| name | yaml-development |
| description | Guides YAML SDK development in Apache Beam, including environment setup, testing, and key concepts. Use when working with Beam YAML code in sdks/python/apache_beam/yaml/. |
YAML Development in Apache Beam
Project Structure
Key Files in sdks/python/apache_beam/yaml/
integration_tests.py - Runs integration tests defined in YAML files or using testcontainers.
main.py - Entry point for running YAML pipelines from the command line.
pipeline.schema.yaml - JSON schema defining the valid structure for Beam YAML pipelines.
standard_io.yaml - Declarations of standard IO transforms and their mappings to providers.
standard_providers.yaml - Configuration for standard providers (e.g., Java expansion services).
yaml_combine.py - Implementations for aggregation and combining operations.
yaml_io.py - Mappings and logic for IO transforms (e.g., PubSub, BigQuery, Iceberg).
yaml_join.py - Implementations for join operations.
yaml_mapping.py - Implementations for mapping operations (e.g., MapToFields).
yaml_provider.py - Manages providers (Python, Java cross-language) that implement transforms.
yaml_transform.py - Core YAML expansion logic, parsing, and translation to Beam pipelines.
Environment Setup
Since Beam YAML is implemented within the Python SDK, the environment setup is identical to Python development.
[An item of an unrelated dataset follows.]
First-principles data

Within r²SCAN+rVV10, MnSn₄Te₅ (I4) is found to have a Mn-projected spin moment magnitude from a calculation with spin-orbit coupling of 4.48 Bohr magnetons. CdCm₆Si₂S₁₄ (P3) was studied in DFT (r2SCAN), where its Cm spin moment magnitude (with SOC) equals 6.56 Bohr magnetons. CuMoTeO₆ (P4̄2₁m) was studied in r²SCAN+U+rVV10, where its Cu-projected spin moment magnitude from a calculation with spin-orbit coupling equals 0.76 Bohr magnetons and its total spin magnetic moment with spin-orbit coupling equals 1.00 μB per formula unit. Within DFT (r2SCAN), NiPt₆Ge (Fmmm) is found to have a Ni-projected spin moment magnitude from a calculation with spin-orbit coupling of 0.73 Bohr magnetons, a Pt-projected spin moment magnitude from a calculation with spin-orbit coupling of 0.11 Bohr magnetons and a total spin magnetic moment with spin-orbit coupling of 1.30 μB per formula unit. V₄Fe₄Ir₅ (I4/m) was studied in DFT (r2SCAN), where its V-projected spin moment magnitude from a calculation with spin-orbit coupling equals 0.92 Bohr magnetons, its Fe-projected spin moment magnitude from a calculation with spin-orbit coupling equals 2.92 Bohr magnetons, its Ir-projected spin moment magnitude from a calculation with spin-orbit coupling equals 0.21 Bohr magnetons and its total spin magnetic moment with spin-orbit coupling equals 8.34 μB per formula unit. Within DFT (r2SCAN), Hf₈Fe₂Pt (C2/m) is found to have a Fe-projected spin moment magnitude from a calculation with spin-orbit coupling of 0.68 Bohr magnetons. Within r²SCAN+U, Rb3UF7 (Cm) is found to have a U-projected spin moment magnitude from a calculation with spin-orbit coupling of 1.58 Bohr magnetons and a total spin magnetic moment with spin-orbit coupling of 1.90 μB per formula unit. Within r²SCAN+rVV10, KBeTiTe₃ (P2₁/m) is found to have a Ti-projected spin moment magnitude from a calculation with spin-orbit coupling of 0.91 Bohr magnetons and a total spin magnetic moment with spin-orbit coupling of 1.00 μB per formula unit. Ce₃PdPt₂InSn₂ (Amm2) was studied in DFT (r2SCAN), where its Ce-projected spin moment magnitude from a calculation with spin-orbit coupling equals 0.88 Bohr magnetons. Within DFT (r2SCAN), Li3PaU3S8 (R-3m) is found to have a Pa-projected spin moment magnitude from a calculation with spin-orbit coupling of 0.76 Bohr magnetons, a U-projected spin moment magnitude from a calculation with spin-orbit coupling of 2.35 Bohr magnetons and a total spin magnetic moment with spin-orbit coupling of 9.60 μB per formula unit. CoRh₂Ir (I4/mmm) was studied in DFT (r2SCAN), where its Co-projected spin moment magnitude from a calculation with spin-orbit coupling equals 2.10 Bohr magnetons. InPu₂F₈ (Cm) was studied in r²SCAN+U, where its Pu-projected spin moment magnitude from a calculation with spin-orbit coupling equals 3.87 Bohr magnetons and its total spin magnetic moment with spin-orbit coupling equals 8.68 μB per formula unit. BaZnAm₂O₅ (I4/mcm) was studied in DFT (r2SCAN), where its Am-projected spin moment magnitude from a calculation with spin-orbit coupling equals 5.16 Bohr magnetons and its total spin magnetic moment with spin-orbit coupling equals 11.66 μB per formula unit. BaFeIrAs₂ (I4̄m2) was studied in DFT (r2SCAN), where its Fe-projected spin moment magnitude from a calculation with spin-orbit coupling equals 2.86 Bohr magnetons. Na₂U₂HfS₆ (C2/m) was studied in DFT (r2SCAN), where its U-projected spin moment magnitude from a calculation with spin-orbit coupling equals 2.31 Bohr magnetons, its Hf-projected spin moment magnitude from a calculation with spin-orbit coupling equals 0.15 Bohr magnetons and its total spin magnetic moment with spin-orbit coupling equals 5.77 μB per formula unit. Tl₄CrBr₆ (P4/mnc) was studied in r²SCAN+U+rVV10, where its Cr-projected spin moment magnitude from a calculation with spin-orbit coupling equals 3.57 Bohr magnetons. Within r²SCAN+U, Mn₂AmCmO₆ (Pmn2₁) is found to have a Mn-projected spin moment magnitude from a calculation with spin-orbit coupling of 3.35 Bohr magnetons, an Am-projected spin moment magnitude from a calculation with spin-orbit coupling of 5.17 Bohr magnetons, a Cm spin moment magnitude (with SOC) of 6.21 Bohr magnetons and a total spin magnetic moment with spin-orbit coupling of 4.57 μB per formula unit. RbOsF₈ (P4/nmm) was studied in DFT (r2SCAN), where its Os-projected spin moment magnitude from a calculation with spin-orbit coupling equals 0.46 Bohr magnetons. Hf₄FeZn₃ (P4/mmm) was studied in DFT (r2SCAN), where its Fe-projected spin moment magnitude from a calculation with spin-orbit coupling equals 1.64 Bohr magnetons. Within r²SCAN+rVV10, Rb₂HgTcCl₆ (C2/m) is found to have a Tc-projected spin moment magnitude from a calculation with spin-orbit coupling of 2.05 Bohr magnetons. SrVTeO₆ (P3̄1c) was studied in DFT (r2SCAN), where its V-projected spin moment magnitude from a calculation with spin-orbit coupling equals 0.77 Bohr magnetons. Np2Rh3Ir3 (Pmmm) was studied in DFT (r2SCAN), where its Np-projected spin moment magnitude from a calculation with spin-orbit coupling equals 2.27 Bohr magnetons. Within DFT (r2SCAN), NaRa₂PuO₆ (Fm3̄m) is found to have a Pu-projected spin moment magnitude from a calculation with spin-orbit coupling of 1.07 Bohr magnetons. RbCaPuCl₆ (P3̄1c) was studied in r²SCAN+U, where its Pu-projected spin moment magnitude from a calculation with spin-orbit coupling equals 4.56 Bohr magnetons and its total spin magnetic moment with spin-orbit coupling equals 4.86 μB per formula unit. Within r²SCAN+rVV10, Mn₃IrTe₈ (R3̄m) is found to have a Mn-projected spin moment magnitude from a calculation with spin-orbit coupling of 3.59 Bohr magnetons, a Te-projected spin moment magnitude from a calculation with spin-orbit coupling of 0.16 Bohr magnetons and a total spin magnetic moment with spin-orbit coupling of 9.00 μB per formula unit. Fe₂Ni₈Sn (C2/m) was studied in DFT (r2SCAN), where its Fe-projected spin moment magnitude from a calculation with spin-orbit coupling equals 3.10 Bohr magnetons and its total spin magnetic moment with spin-orbit coupling equals 10.24 μB per formula unit. Within DFT (r2SCAN), HfCoSn (F4̄3m) is found to have a Co-projected spin moment magnitude from a calculation with spin-orbit coupling of 1.00 Bohr magnetons. Within r²SCAN+U, Fr₂NaCoF₆ (C2/m) is found to have a Co-projected spin moment magnitude from a calculation with spin-orbit coupling of 3.15 Bohr magnetons. Within r²SCAN+U, CeMnPuO₆ (P4₂nm) is found to have a Mn-projected spin moment magnitude from a calculation with spin-orbit coupling of 3.38 Bohr magnetons, a Pu-projected spin moment magnitude from a calculation with spin-orbit coupling of 2.59 Bohr magnetons and a total spin magnetic moment with spin-orbit coupling of 6.84 μB per formula unit. Within DFT (r2SCAN), WFe₂Ni (I4̄m2) is found to have a W-projected spin moment magnitude from a calculation with spin-orbit coupling of 0.45 Bohr magnetons, a Ni-projected spin moment magnitude from a calculation with spin-orbit coupling of 0.19 Bohr magnetons and a total spin magnetic moment with spin-orbit coupling of 3.33 μB per formula unit. Within DFT (r2SCAN), Fe2Co2Pt3 (Cmmm) is found to have a Fe-projected spin moment magnitude from a calculation with spin-orbit coupling of 3.24 Bohr magnetons, a Co-projected spin moment magnitude from a calculation with spin-orbit coupling of 2.11 Bohr magnetons, a Pt-projected spin moment magnitude from a calculation with spin-orbit coupling of 0.39 Bohr magnetons and a total spin magnetic moment with spin-orbit coupling of 11.38 μB per formula unit. Tl₃Bi₂NpS₆ (C2/m) was studied in r²SCAN+rVV10, where its Np-projected spin moment magnitude from a calculation with spin-orbit coupling equals 3.45 Bohr magnetons.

Refer to the python-development skill for details on using pyenv and installing in editable mode (e.g., use pip install -e sdks/python[gcp,test] from the root directory).
Running YAML Pipelines
You can run Beam YAML pipelines using the main.py script in the YAML directory.
Using main.py directly
python -m apache_beam.yaml.main --yaml_pipeline_file=/path/to/pipeline.yaml [pipeline_options]
Example: Running locally
python -m apache_beam.yaml.main \
--yaml_pipeline_file=sdks/python/apache_beam/yaml/examples/simple_filter.yaml \
--runner=DirectRunner
Example: Running on Dataflow
python -m apache_beam.yaml.main \
--yaml_pipeline_file=sdks/python/apache_beam/yaml/examples/simple_filter.yaml \
--runner=DataflowRunner \
--project=my-project \
--region=us-central1 \
--temp_location=gs://my-bucket/temp
Running Tests
Unit Tests
Beam YAML has extensive unit tests covering parsing, expansion, and specific transforms.
pytest sdks/python/apache_beam/yaml/yaml_transform_test.py
pytest sdks/python/apache_beam/yaml/yaml_transform_test.py::YamlTransformTest::test_simple_pipeline
Integration Tests
Integration tests often spin up Docker containers (via testcontainers) for external services like MongoDB, Kafka, or databases.
pytest sdks/python/apache_beam/yaml/integration_tests.py -k mongodb
Key Concepts
Providers
Beam YAML uses "providers" to find implementations for transforms requested in the YAML file.
- Inline/Python Providers: Leverage Python functions or PTransforms directly.
- Java/External Providers: Use Beam's cross-language capabilities to invoke Java transforms via an expansion service.
Preprocessing
Before execution, a YAML pipeline is preprocessed to resolve schemas, match transforms to providers, and expand shorthand notations (like chain or source/sink composites).
Common Issues
Cross-language Failures
If a test requires a Java transform, ensure that:
- Docker is running (if using testcontainers).
- The correct expansion service is available or can be started.
- Java environment is correctly configured (sometimes requires specific Java versions like Java 17/21).
Schema Mismatches
YAML relies heavily on Beam schemas. Ensure that fields produced by a transform match the fields expected by the next transform. Use explicit mapping if necessary.